▸ What this exercise asks:
A. Using the extract on leather and cattle, decide whether it agrees with each of these statements: (i) Mr. Durães plans to move away from his piece of forest; (ii) the code pierced into each hide has seven digits; (iii) Mr. Marques said that someone had asked for the leather to be traceable. Reply yes or no to each and quote the deciding words exactly.
B. List every business mentioned by name in the extract on leather and cattle, counting the tannery, in order of first appearance.

▸ Extract provided:
No matter the outcome of that legal fight, Mr. Durães, the rubber tapper, said he did not intend to leave his sliver of forest. The cattle pasture is now barely a mile away from his two-room wooden home.

 

Living among the mighty trees is the only existence he knows. And staying, he said, is “the only way to keep the forest standing.”

 

‘Transparency’ with a loophole

 

Every few seconds at the Vancouros tannery in southern Brazil, the sound of leather hides tumbling in dozens of 11-foot wooden drums is interrupted by the clicks of a pneumatic marker as each individual hide is pierced with a seven-digit code that traces its origin.

 

Clébio Marques, the tannery’s commercial director, plucked a damp blue hide from a pile, pulled out his phone and typed its code into a website that his company created for its clients, such as Lear. Up popped the details of the supplier of that specific hide.

 

“All of our leather is traceable,” he said. “This is not required, no one asked for it, but we felt the market needed more transparency.”

 

But then Mr. Marques was presented with the finding that one of his most important suppliers, Marfrig, was buying cattle from suppliers whose transactions showed signs of cattle laundering. “I’m surprised,” he said. “We expect the main product to be legal.”

▸ Dataset entries:
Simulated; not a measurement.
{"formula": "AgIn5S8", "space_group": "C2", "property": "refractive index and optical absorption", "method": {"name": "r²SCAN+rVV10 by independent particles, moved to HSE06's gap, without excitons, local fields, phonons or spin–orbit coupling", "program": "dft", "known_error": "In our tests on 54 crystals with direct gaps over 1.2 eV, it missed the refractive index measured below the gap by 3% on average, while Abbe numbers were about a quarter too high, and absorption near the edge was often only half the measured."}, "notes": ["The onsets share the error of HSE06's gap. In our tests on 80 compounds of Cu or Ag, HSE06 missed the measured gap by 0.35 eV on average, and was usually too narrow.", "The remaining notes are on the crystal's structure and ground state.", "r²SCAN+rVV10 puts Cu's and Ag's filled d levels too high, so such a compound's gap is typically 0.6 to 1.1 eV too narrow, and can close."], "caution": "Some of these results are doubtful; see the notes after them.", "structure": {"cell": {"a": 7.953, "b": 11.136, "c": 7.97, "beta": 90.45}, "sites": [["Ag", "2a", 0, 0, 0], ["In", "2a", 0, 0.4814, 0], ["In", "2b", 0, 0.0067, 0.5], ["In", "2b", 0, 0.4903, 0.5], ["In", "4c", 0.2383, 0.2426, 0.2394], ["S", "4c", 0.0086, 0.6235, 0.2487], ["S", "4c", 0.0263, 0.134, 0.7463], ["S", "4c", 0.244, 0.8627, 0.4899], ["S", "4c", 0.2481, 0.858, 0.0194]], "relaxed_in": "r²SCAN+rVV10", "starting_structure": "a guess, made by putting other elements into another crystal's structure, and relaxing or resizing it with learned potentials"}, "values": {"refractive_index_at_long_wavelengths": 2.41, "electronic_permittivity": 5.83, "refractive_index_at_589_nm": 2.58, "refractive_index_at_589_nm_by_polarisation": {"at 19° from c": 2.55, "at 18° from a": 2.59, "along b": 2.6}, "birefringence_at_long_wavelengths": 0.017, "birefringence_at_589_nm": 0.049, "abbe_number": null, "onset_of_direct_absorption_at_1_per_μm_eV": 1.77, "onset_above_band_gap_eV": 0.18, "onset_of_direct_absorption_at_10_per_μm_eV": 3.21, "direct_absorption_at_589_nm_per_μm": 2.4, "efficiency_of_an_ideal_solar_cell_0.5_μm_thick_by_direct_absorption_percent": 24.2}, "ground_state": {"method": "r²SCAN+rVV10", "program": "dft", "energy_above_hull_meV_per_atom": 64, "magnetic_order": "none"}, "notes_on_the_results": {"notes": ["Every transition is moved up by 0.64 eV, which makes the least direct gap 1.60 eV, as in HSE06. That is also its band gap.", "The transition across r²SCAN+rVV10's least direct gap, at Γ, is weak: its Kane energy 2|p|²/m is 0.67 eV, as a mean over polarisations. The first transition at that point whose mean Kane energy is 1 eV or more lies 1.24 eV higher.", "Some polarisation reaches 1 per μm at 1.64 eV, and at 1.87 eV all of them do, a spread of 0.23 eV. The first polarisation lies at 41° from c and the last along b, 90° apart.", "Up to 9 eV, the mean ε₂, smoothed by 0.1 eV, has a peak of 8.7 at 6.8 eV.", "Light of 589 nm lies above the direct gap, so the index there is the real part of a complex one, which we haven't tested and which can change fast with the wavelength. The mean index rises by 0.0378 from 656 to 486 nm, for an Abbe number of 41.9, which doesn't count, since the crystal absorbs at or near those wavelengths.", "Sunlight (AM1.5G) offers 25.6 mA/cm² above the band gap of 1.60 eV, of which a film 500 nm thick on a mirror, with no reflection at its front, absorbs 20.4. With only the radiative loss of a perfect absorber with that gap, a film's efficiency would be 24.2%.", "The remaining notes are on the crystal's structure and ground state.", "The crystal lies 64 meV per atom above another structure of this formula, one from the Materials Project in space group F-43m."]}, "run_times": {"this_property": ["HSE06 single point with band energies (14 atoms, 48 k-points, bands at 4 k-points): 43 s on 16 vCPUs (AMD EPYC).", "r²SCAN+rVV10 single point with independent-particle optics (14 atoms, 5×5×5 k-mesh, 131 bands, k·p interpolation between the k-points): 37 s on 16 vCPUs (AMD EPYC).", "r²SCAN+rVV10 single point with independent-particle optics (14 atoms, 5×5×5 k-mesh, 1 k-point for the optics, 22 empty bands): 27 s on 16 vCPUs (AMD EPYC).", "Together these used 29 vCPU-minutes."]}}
...
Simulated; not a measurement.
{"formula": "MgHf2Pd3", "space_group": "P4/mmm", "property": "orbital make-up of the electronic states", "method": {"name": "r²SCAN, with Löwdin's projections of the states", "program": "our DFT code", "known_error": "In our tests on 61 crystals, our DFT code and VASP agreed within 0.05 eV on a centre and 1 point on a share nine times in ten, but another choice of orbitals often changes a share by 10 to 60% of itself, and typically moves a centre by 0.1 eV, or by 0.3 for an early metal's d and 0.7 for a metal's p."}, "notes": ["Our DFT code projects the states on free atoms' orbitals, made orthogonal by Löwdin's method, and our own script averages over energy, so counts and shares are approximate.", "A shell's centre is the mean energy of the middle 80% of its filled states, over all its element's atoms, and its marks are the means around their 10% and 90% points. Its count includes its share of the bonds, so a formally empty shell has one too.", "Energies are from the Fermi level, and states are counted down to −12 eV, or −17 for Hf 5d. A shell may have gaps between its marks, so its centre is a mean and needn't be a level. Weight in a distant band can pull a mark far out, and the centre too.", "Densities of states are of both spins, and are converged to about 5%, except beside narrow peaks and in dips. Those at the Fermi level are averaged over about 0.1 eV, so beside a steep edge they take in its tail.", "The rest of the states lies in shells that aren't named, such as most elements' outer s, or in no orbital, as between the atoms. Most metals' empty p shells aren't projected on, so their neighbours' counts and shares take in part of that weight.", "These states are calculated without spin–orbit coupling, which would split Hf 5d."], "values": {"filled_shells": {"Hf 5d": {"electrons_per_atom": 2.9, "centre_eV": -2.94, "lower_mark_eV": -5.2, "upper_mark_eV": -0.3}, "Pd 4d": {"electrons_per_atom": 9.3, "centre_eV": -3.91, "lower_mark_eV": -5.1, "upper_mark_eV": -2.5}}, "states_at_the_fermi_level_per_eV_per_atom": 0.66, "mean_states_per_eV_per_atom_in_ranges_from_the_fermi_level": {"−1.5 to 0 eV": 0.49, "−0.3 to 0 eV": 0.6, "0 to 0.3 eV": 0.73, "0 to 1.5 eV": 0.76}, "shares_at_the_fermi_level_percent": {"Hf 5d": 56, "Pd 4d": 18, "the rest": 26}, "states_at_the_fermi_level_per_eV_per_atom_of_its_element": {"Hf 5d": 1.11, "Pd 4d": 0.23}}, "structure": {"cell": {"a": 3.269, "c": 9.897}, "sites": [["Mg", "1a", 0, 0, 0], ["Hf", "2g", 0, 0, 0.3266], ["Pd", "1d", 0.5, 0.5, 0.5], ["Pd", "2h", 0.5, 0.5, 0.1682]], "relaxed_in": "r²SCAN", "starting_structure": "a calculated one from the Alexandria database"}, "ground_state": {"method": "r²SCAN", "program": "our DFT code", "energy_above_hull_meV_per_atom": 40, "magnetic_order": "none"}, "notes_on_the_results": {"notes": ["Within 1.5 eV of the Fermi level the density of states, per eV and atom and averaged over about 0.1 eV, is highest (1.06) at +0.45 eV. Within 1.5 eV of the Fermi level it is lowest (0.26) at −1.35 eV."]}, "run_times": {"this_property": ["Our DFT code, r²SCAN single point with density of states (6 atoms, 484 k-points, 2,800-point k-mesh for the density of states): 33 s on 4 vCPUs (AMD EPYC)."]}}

▸ Numbered responses:
A.
(i) No: "he did not intend to leave his sliver of forest".
(ii) Yes: "each individual hide is pierced with a seven-digit code".
(iii) No: "This is not required, no one asked for it".

B. Vancouros, Lear, Marfrig